UPM Facultad de Informática researchers compile information on security and privacy for authors or readers of PDF documents, the most popular format for publication of digital documents.
This work by researchers from the Universidad Politécnica de Madrid’s Facultad de Informática surveys security and privacy threats related to digital document publishing. It addresses publisher-related information that is leaked once the document is sent over the Internet, as well as reader-related information that might be disclosed every time they open a downloaded document for examination. The work mainly focuses on the PDF document format that is the most popular document format for digital document publishing.
Publication of digital documents over the Internet poses serious security and privacy threats to both authors and readers. Previous research by the UPM Facultad de Informática’s Distributed Systems Laboratory researchers addressed information leakage in popular Microsoft Office document formats. This research focuses on the PDF document format, which is the de facto standard for digital document exchange. Many institutions worldwide have adopted PDF as their document standard, and it has been estimated that billions of PDF documents are published or downloaded every day. The results of this research were published in the Journal of Systems and Software.
Published documents could include additional author-related data, such as user name, document location on the author’s machine and even parts of the documents that were deleted before publication.
Some of this information, such as the user name or the last day the document was edited, are referred to as meta-data and are used by reader or editor applications to improve the user experience; however, they could lead to privacy breaches mainly because authors are not aware of their disclosure upon document publication. Other sensitive information is leaked because of the poor design of the document format. For example, whenever a paragraph of a document is deleted, PDF authoring applications do not remove the paragraph but rather mark it as “invisible.” This way, the reader application does not visualize the deleted text when the document is opened for reading. Hence deleted data is kept along with the document and can be read by any malicious user that knows where to look for it. UPM researchers have developed several tools to extract information from PDF documents that are not accessible with standard document readers.

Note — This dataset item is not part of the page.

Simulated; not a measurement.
{"material": "amorphous B₄₀Mo₃₁W₁₉Ti₁₀", "nominal_atomic_percent": {"B": 40.0, "Mo": 31.0, "Ti": 10.0, "W": 19.0}, "how_its_cells_were_made": "The learned potential PET-MAD-S 1.6 cooled 6 melts of about 100 atoms (starting temperature 4100 to 4500 K) at 110 to 120 K/ps, with its pressure corrected to DFT's, to 45% of their starting temperature, and then to 300 K in a few ps. VASP, in r²SCAN at one k-point, without spin, then relaxed each glass's atoms and volume at 0 K. So fast a quench leaves more disorder than a real glass has, and the composition may really crystallise or unmix.", "cell": "Number 2 of 6. One cell's values scatter about the glass's.", "atoms_in_the_cell": {"B": 40, "Mo": 31, "Ti": 10, "W": 19}, "structure": {"method": "A learned potential's quench, relaxed in r²SCAN by VASP.", "cubic_cell_side_angstrom": 10.637, "positions_angstrom": {"B": [[2.15, 5.9, 0.61], [8.47, 9.37, 10.08], [10.01, 6.47, 3.24], [9.2, 0.57, 3.8], [4.86, 3.21, 1.55], [9.87, 6.87, 7.75], [7.77, 8.65, 5.36], [1.19, 9.59, 2.09], [5.05, 0.91, 8.34], [9.77, 1.84, 4.93], [2.29, 6.45, 6.98], [2.75, 4.21, 4.12], [2.78, 1.12, 10.18], [2.65, 2.1, 6.51], [7.71, 1.56, 10.06], [0.75, 9.78, 8.33], [3.32, 2.73, 4.9], [5.33, 3.79, 10.58], [1.08, 6.76, 8.39], [1.24, 0.72, 9.08], [5.75, 0.22, 4.89], [3.02, 7.64, 5.81], [4.81, 7.6, 8.96], [5.9, 6.1, 5.1], [8.15, 1.05, 2.44], [8.96, 5.39, 6.86], [4.94, 4.67, 5.6], [8.89, 6.66, 0.1], [0.27, 3.6, 0.76], [4.8, 9.94, 3.42], [2.9, 9.33, 6.09], [1.65, 7.22, 10.07], [5.24, 10.31, 1.68], [7.76, 4.33, 3.04], [2.51, 6.71, 2.39], [8.87, 1.43, 0.79], [5.0, 4.27, 7.38], [7.19, 4.18, 10.3], [8.34, 1.63, 8.36], [1.43, 9.9, 5.16]], "Mo": [[8.38, 5.49, 9.0], [9.79, 0.37, 9.46], [7.24, 2.86, 1.4], [3.15, 10.63, 1.85], [8.37, 8.02, 1.62], [7.55, 6.6, 3.76], [5.15, 9.38, 7.38], [0.82, 1.5, 0.7], [4.12, 5.29, 1.56], [10.18, 8.1, 9.61], [6.93, 7.87, 9.87], [5.56, 8.22, 2.05], [0.47, 5.08, 7.09], [5.43, 1.48, 2.96], [2.98, 2.54, 2.7], [0.64, 7.48, 1.55], [5.1, 2.26, 6.1], [2.94, 0.33, 7.83], [3.88, 6.16, 4.15], [9.22, 2.99, 6.91], [9.78, 10.14, 1.53], [1.69, 9.62, 10.43], [9.84, 2.55, 2.58], [6.97, 10.62, 8.73], [0.93, 0.65, 3.56], [8.02, 0.48, 6.21], [5.73, 5.52, 9.17], [9.42, 6.96, 5.5], [7.02, 4.54, 6.28], [7.14, 10.52, 0.81], [7.34, 9.89, 3.59]], "Ti": [[0.29, 5.38, 10.05], [10.18, 8.96, 4.05], [1.02, 3.06, 5.03], [2.67, 8.68, 3.64], [3.38, 0.48, 4.86], [2.95, 5.53, 9.03], [0.36, 0.66, 6.56], [4.57, 9.73, 10.07], [6.53, 2.87, 8.52], [8.98, 9.13, 7.5]], "W": [[1.14, 2.82, 8.41], [3.83, 2.8, 8.56], [5.63, 4.12, 3.57], [2.8, 8.28, 8.29], [6.69, 5.69, 1.2], [3.69, 7.57, 0.38], [5.03, 1.54, 0.08], [2.58, 3.52, 0.24], [9.26, 5.1, 1.6], [1.32, 6.23, 4.61], [2.93, 4.34, 6.42], [4.62, 6.49, 6.92], [1.2, 4.77, 2.44], [0.84, 8.26, 6.53], [9.5, 4.51, 4.52], [7.6, 2.32, 4.35], [7.21, 7.13, 6.94], [9.25, 3.15, 9.92], [5.4, 8.39, 4.96]]}}, "density": {"method": "The volume that VASP's r²SCAN gave after the learned potential's quench.", "known_error": "Against 31 measured amorphous metals it was 3% high on average, and its root-mean-square error in a change was 9%.", "g_per_cm3": 10.2}, "resistivity": {"method": "Calculated by the Kubo–Greenwood formula, in r²SCAN without spin, by our plane-wave PAW DFT code, at 500 eV on a shifted 3×3×3 mesh. The formula's delta function is broadened to a half-width of 0.1 eV at 1/e of its height. The conductivity is averaged over the axes. The structure is VASP's relaxed one, with no thermal motion, so the temperature enters only by the Fermi function. Spin–orbit coupling, localisation beyond the cell, and a real sample's impurities, voids and surfaces are left out.", "known_error": "It narrowly missed our bar on 93 measured amorphous metals with under 40% of Mn, Fe and Co. It was about 10% low on average, and the root-mean-square error of the logarithm was 26% (32% among films), against 53% for one constant. By a split made afterwards, the 71 that are based on transition metals give 21% against 28%, with 83% of clearly different pairs in the right order, where our bar is 85%. All ten that measure over 300 µΩ cm came out at 0.4 to 0.7 of that. Only one of the 93 held nitrogen, and none was a boride or phosphide of an early transition metal.", "cautions": ["Some of these results are doubtful; see the notes after them."], "at_300_k_microohm_cm": 181.0, "at_other_broadenings_microohm_cm": {"0.05 eV": 201.0, "0.2 eV": 174.0, "0.4 eV": 163.0}, "notes_on_the_results": {"cautions": ["In this cell, the program found no broadening at which the conductivity is level at 300 K.", "Among the checked alloys that were calculated at 100 to 200 µΩ cm, one constant did as well as this method (22%), so a small difference from another such alloy may not be real."]}}, "density_of_states": {"method": "Our sums over the same levels, in r²SCAN without spin, by our plane-wave PAW DFT code, each broadened by exp(−x²/s²) with s = 0.15 eV, and counting both spins.", "known_error": "It wasn't checked against measurements. A measured Sommerfeld coefficient is larger than the bare one, by the electrons' coupling to vibrations and spins.", "at_the_fermi_level_per_ev_and_atom": 0.43}, "run_times": ["r²SCAN ground state and Kubo–Greenwood sums in our DFT code (100 atoms): 123 s on 16 vCPUs (AMD EPYC)."]}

Avoiding information leakage
There are many popular incidents where document publication has revealed much more information than the publishers intended to communicate. For example, the Coalition Provisional Authority in Iraq published a PDF document on the “Sgrena-Calipari Incident” in May 2005. Black boxes were used to conceal the names of some of the people involved in the incident, but they were all easily revealed by copying the text from the original document into a text editor. Several companies and institutions have distributed guidelines to avoid information leakage in published documents after the media reported news about documents published on the Web containing sensitive information that was not supposed to be made public.

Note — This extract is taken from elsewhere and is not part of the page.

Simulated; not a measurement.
{"formula": "CsAgPuSeS2", "space_group": "P2_1/m", "property": "relaxed structure and formation energy", "method": {"name": "r²SCAN+rVV10", "program": "dft", "known_error": "On compounds of Pa to Cm in our tests, with or without rVV10, it missed over 50 measured formation enthalpies by 0.07 to 0.08 eV per atom and 147 volumes by 2.2% on average."}, "notes": ["A learned potential took the relaxation's first steps, and DFT finished it. No distortion of lower symmetry was looked for, except any that an order of spins or orbitals brings, so the crystal may be unstable against one.", "The values with spin–orbit coupling rest on a further run, with no atom moved and the spins started along c. All the others leave it out. With Pa to Cm we haven't tested the coupling's effect on the formation energy against measurement, and it can differ much between functionals and between programs.", "The hull is built from a list of measured and predicted phases of these elements, in the same method. Most of those were relaxed by a learned potential and then loosely by DFT, which in a few left the potential's cell as it was.", "In our tests the cohesive energies of 22 transition metals missed by 0.4 eV per atom on average, and a compound carries its elements' errors in proportion.", "In our tests the cohesive energies of Th to Cm missed by up to 1 eV per atom.", "The density takes Pu's mass number as 244.", "A label such as S1 counts that element's sites, in the structure's order.", "Our list of phases has no other structure of this formula, so none was compared.", "A partly filled 5f shell has several states in r²SCAN, and a calculation can end in one that is up to 0.1 eV per atom above the lowest, with another gap and another ranking of the magnetic orders.", "The moments on plutonium are the spins alone, without the orbital moment, which opposes the spin and is usually as large or larger. The real moments on plutonium, and their order, may be quite different, or they may vanish. With five 5f electrons plutonium's real moment is about 1 μB at most, and with six it is zero, so a larger spin here doesn't mean a larger real moment.", "Plutonium has no stable isotope, so this crystal is radioactive.", "Its two gaps alone don't show whether spin–orbit coupling has inverted the bands.", "r²SCAN+rVV10 can give a metal moments that are too large, or that the real one lacks, and can choose the wrong order."], "caution": "Some of these results are doubtful; see the notes after them.", "structure": {"cell": {"a": 8.894, "b": 4.147, "c": 10.085, "beta": 110.59}, "sites": [["Cs", "2e", 0.2235, 0.25, 0.2532], ["Ag", "2e", 0.0735, 0.25, 0.5995], ["Pu", "2e", 0.6783, 0.25, 0.1489], ["Se", "2e", 0.7541, 0.25, 0.4419], ["S", "2e", 0.1304, 0.25, 0.8639], ["S", "2e", 0.5294, 0.25, 0.8638]], "relaxed_in": "r²SCAN+rVV10", "before_relaxation": {"source": "a calculated one from the Open Quantum Materials Database", "space_group": "P2_1/m", "cell": {"a": 8.967, "b": 4.12, "c": 10.39, "beta": 111.78}, "sites": [["Cs", "2e", 0.235, 0.25, 0.2592], ["Ag", "2e", 0.0718, 0.25, 0.6031], ["Pu", "2e", 0.68, 0.25, 0.1451], ["Se", "2e", 0.7521, 0.25, 0.4354], ["S", "2e", 0.1251, 0.25, 0.8611], ["S", "2e", 0.5265, 0.25, 0.869]]}}, "values": {"formation_energy_eV_per_atom": -1.384, "energy_above_hull_meV_per_atom": 23, "cohesive_energy_eV_per_atom": 4.13, "band_gap_eV": 0.0, "states_at_fermi_level_per_eV_per_atom": 0.27, "unenhanced_sommerfeld_coefficient_mJ_per_K2_per_mol_of_atoms": 0.63, "density_g_per_cm3": 5.99, "volume_Å3_per_atom": 29.02, "magnetic_order": "ferromagnetic", "kind_of_order_is_decided_in_this_method": false, "net_moment_μB_per_formula_unit": 4.01, "formation_energy_with_spin_orbit_eV_per_atom": -1.395, "band_gap_with_spin_orbit_eV": 0.07, "dimensions_of_bonding": 3, "is_polar": false, "nearest_neighbours_Å": {"Ag–S": 2.53, "Ag–Se": 2.7, "Pu–S": 2.71, "Cs–S": 3.51}, "neighbours": {"Cs": "5 S (2 at 3.51, 2 at 3.60 and 1 at 3.72 Å), 3 Se (2 at 3.66 and 1 at 4.42 Å), 3 Ag (2 at 4.03 and 1 at 4.15 Å) and 2 Cs at 4.15 Å [1 more Se at 5.16 Å]", "Ag": "1 S at 2.53 Å, 3 Se (2 at 2.70 and 1 at 2.72 Å), 2 Ag at 2.86 Å and 2 Pu at 3.42 Å [AgSSe₃ tetrahedron, angles 100 to 116°]", "Pu": "5 S (3 at 2.71 and 2 at 2.75 Å), 1 Se at 2.79 Å and 2 Ag at 3.42 Å [PuS₅Se octahedron, angles 81 to 100°]", "Se": "3 Ag (2 at 2.70 and 1 at 2.72 Å), 1 Pu at 2.79 Å and 3 Cs (2 at 3.66 and 1 at 4.42 Å)", "S1": "1 Ag at 2.53 Å, 2 Pu at 2.71 Å and 3 Cs (2 at 3.60 and 1 at 3.72 Å)", "S2": "3 Pu (1 at 2.71 and 2 at 2.75 Å) and 2 Cs at 3.51 Å"}, "lowest_mixture_of_other_formulas": [{"formula": "CsAgPuS3", "space_group": "Cmcm", "share_of_atoms": 0.667, "formation_energy_eV_per_atom": -1.441, "structure_is_by_analogy": true}, {"formula": "CsAgPuSe3", "space_group": "Cmcm", "share_of_atoms": 0.333, "formation_energy_eV_per_atom": -1.336, "structure_is_by_analogy": true}], "energy_above_that_mixture_meV_per_atom": 23}, "notes_on_the_results": {"notes": ["The states at the Fermi level are averaged over about 0.1 eV. Its bands overlap so little that this average may be what gives it most of them, so they and the Sommerfeld coefficient are only rough.", "Another state ties with parallel spins, which are shown by convention.", "Through its 3 Se and 1 S, Ag shares edges with 2 Ag and 2 Pu, and corners with 2 Ag (Ag–Se–Ag 100°) and 1 Pu. Through its 1 Se and 5 S, Pu shares edges with 2 Ag and 4 Pu, and a corner with 1 Ag. That count leaves out Cs.", "The formation energy is relative to bcc Cs, fcc Ag, distorted δ-Pu (not its usual form, antiferromagnetic in r²SCAN+rVV10, unlike the real metal), trigonal Se and orthorhombic S₈.", "The magnetic order is undecided, since the lowest states are too close to rank with confidence.", "Any gap is under 0.05 eV, as the valence and conduction bands touch or nearly do. They are at most 0.01 eV apart. r²SCAN puts the filled 5f levels of plutonium too high and the empty ones too low, which can close a gap, and then makes its magnetic order unreliable."]}, "run_times": {"relaxation_and_ground_state": ["The learned potential PET-OMat, first guess at the structure, which DFT may not use (12 atoms): 10 s on 4 vCPUs (AMD EPYC).", "r²SCAN+rVV10 single point (12 atoms, 32 k-points, spin-polarised): 57 s on 4 vCPUs (AMD EPYC).", "r²SCAN+rVV10 single point, 16 runs (spin-polarised): from 33 s (12 atoms, 144 k-points, light settings) to 6.1 min (24 atoms, 140 k-points) on 16 vCPUs, summing to 26 min.", "r²SCAN+rVV10 relaxation (12 atoms, 120 k-points, spin-polarised, 7 steps): 4.9 min on 16 vCPUs (AMD EPYC).", "r²SCAN+rVV10 single point with band energies, 3 runs (12 atoms, 280 k-points, spin-polarised): from 73 s (bands at 32 k-points) to 1.7 min (bands at 43 k-points) on 16 vCPUs (AMD EPYC), summing to 4.5 min.", "r²SCAN+rVV10 single point with density of states (12 atoms, 70 k-points, 560-point k-mesh for the density of states, spin-polarised): 73 s on 16 vCPUs (AMD EPYC).", "r²SCAN+rVV10+SOC single point with density of states (12 atoms, 70 k-points, 560-point k-mesh for the density of states): 5.1 min on 16 vCPUs (AMD EPYC).", "r²SCAN+rVV10+SOC single point with band energies, 2 runs (12 atoms, 70 k-points): 4.4 min (bands at 18 k-points) and 17 min (with a search for the band edges over many further k-points) on 16 vCPUs (Intel Xeon).", "Together these used 17 vCPU-hours."]}}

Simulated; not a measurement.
{"formula": "ZnMnP2O7", "space_group": "P2_1/c", "property": "altermagnetism and spin splitting", "method": {"name": "r²SCAN+U (U = 1.7 eV on Mn)", "program": "dft", "known_error": "Its classing of a given order agreed with a second analysis for all 137 antiferromagnets in our tests, and r²SCAN overstated the largest splitting by 40% in the one metal that we set against photoemission (Yang et al., arXiv:2405.12575)."}, "notes": ["These values belong to the calculated collinear order, which may well not be the real one, and another order would have others.", "The remaining notes are on the crystal's structure and ground state.", "In our tests on oxides of divalent Mn or Ni, the gap in r²SCAN with a U was mostly too narrow, by up to 1.8 eV.", "r²SCAN+U can choose the wrong magnetic order, or give one to a crystal that really has none."], "caution": "Some of these results are doubtful; see the notes after them.", "structure": {"cell": {"a": 7.05, "b": 8.489, "c": 9.085, "beta": 112.68}, "sites": [["Zn", "4e", 0.1975, 0.0603, 0.3154], ["Mn", "4e", 0.2637, 0.068, 0.8946], ["P", "4e", 0.0315, 0.7199, 0.9682], ["P", "4e", 0.4356, 0.7362, 0.2549], ["O", "4e", 0.0115, 0.0887, 0.6547], ["O", "4e", 0.0445, 0.6182, 0.3985], ["O", "4e", 0.1235, 0.2248, 0.4519], ["O", "4e", 0.2494, 0.6728, 0.0983], ["O", "4e", 0.3817, 0.24, 0.296], ["O", "4e", 0.3809, 0.6047, 0.7987], ["O", "4e", 0.466, 0.61, 0.3813]], "relaxed_in": "r²SCAN+U (U = 1.7 eV on Mn)", "starting_structure": "a calculated one from the Materials Project"}, "values": {"is_altermagnet": true, "largest_spin_moment_within_a_sphere_μB": 4.24, "wave_type": "d", "mean_splitting_in_the_top_1_eV_of_filled_states_eV": 0.005, "mean_splitting_in_the_bottom_1_eV_of_empty_states_eV": 0.006, "largest_splitting_in_those_filled_states_eV": 0.026, "is_clearly_below_other_sorts_of_order": false, "best_other_order_less_best_altermagnet_meV_per_magnetic_atom": -0.1}, "ground_state": {"method": "r²SCAN+U", "program": "dft", "energy_above_hull_meV_per_atom": 0, "magnetic_order": "antiferromagnetic"}, "notes_on_the_results": {"notes": ["In the calculated order, spins are parallel out to 4.93 Å, and opposed in all of the Mn–Mn pairs at 5.49 Å and in all at 5.59 Å. The real crystal's pattern can be another.", "It is an altermagnet, of d-wave type. No translation or inversion takes one spin's atoms to the other's, but a twofold screw rotation does. So the two spins' bands are split, with a sign that changes across two surfaces through Γ. Of the orders that were searched, the best that isn't an altermagnet lies within 0.5 meV per Mn of it, which is too close to rank. That compares the best order of each sort on the structure and k-points of the search's rougher runs, and so leaves out what each gains by relaxing. An order that alternates from cell to cell is no altermagnet. For each of the 7 distinct ways to double the cell, the one that is most like this order was also run, with no atom moved from this order's own relaxed structure. The lowest of those, which alternates across the (100) planes, lies within 0.5 meV per Mn of it, which is too close to rank. The energy that is given for the best other order counts the lowest of the doubled cells too.", "The splittings leave out spin–orbit coupling, and are between each band and the same band of the other spin at its k-point. A mean splitting is over a mesh of 251 k-points that is skewed to keep off the planes where symmetry allows no splitting. The largest splitting found in the top 1 eV of the filled states is 0.026 eV, between −0.53 and −0.50 eV from the valence top, at a point near k = (0.12, 0.27, 0.15). Bands are paired in order of energy, which understates a splitting where they cross. Here k is in the reciprocal axes of the conventional cell."]}, "run_times": {"this_property": ["r²SCAN+U single point with band energies (44 atoms, 72 k-points, bands at 125 k-points, spin-polarised): 2.0 min on 16 vCPUs (AMD EPYC).", "r²SCAN+U single point, 8 runs (spin-polarised): from 38 s to 79 s (both of those: 88 atoms, 24 k-points) on 16 vCPUs (AMD EPYC), summing to 6.9 min.", "Together these used 2.4 vCPU-hours."]}}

From the reader’s point of view, opening a downloaded PDF document could expose sensitive information like the IP address of the user’s machine, the user name and potentially any other information that is stored on the machine used to open the document. This is due to the interactive features of PDF applications. Several actions, like connecting to a website or reading data from a disk, can be automatically triggered every time a PDF is opened for reading. Ideally, the user should be warned of the risks of the action being taken and asked for confirmation. This research has highlighted that in many settings, especially when opening PDF documents within an Internet browser, triggered actions are performed without user notification or agreement. In their work, the UPM researchers elaborate on how it would be possible to retrieve and abuse information about each user that downloads and reads a PDF document.
Finally, the UPM researchers believe that PDF document format is a powerful document exchange medium. The main goal of their work is to make users aware of the risks that they face every time they publish time a document on the Internet and to provide effective guidelines to minimize the leakage of sensitive information.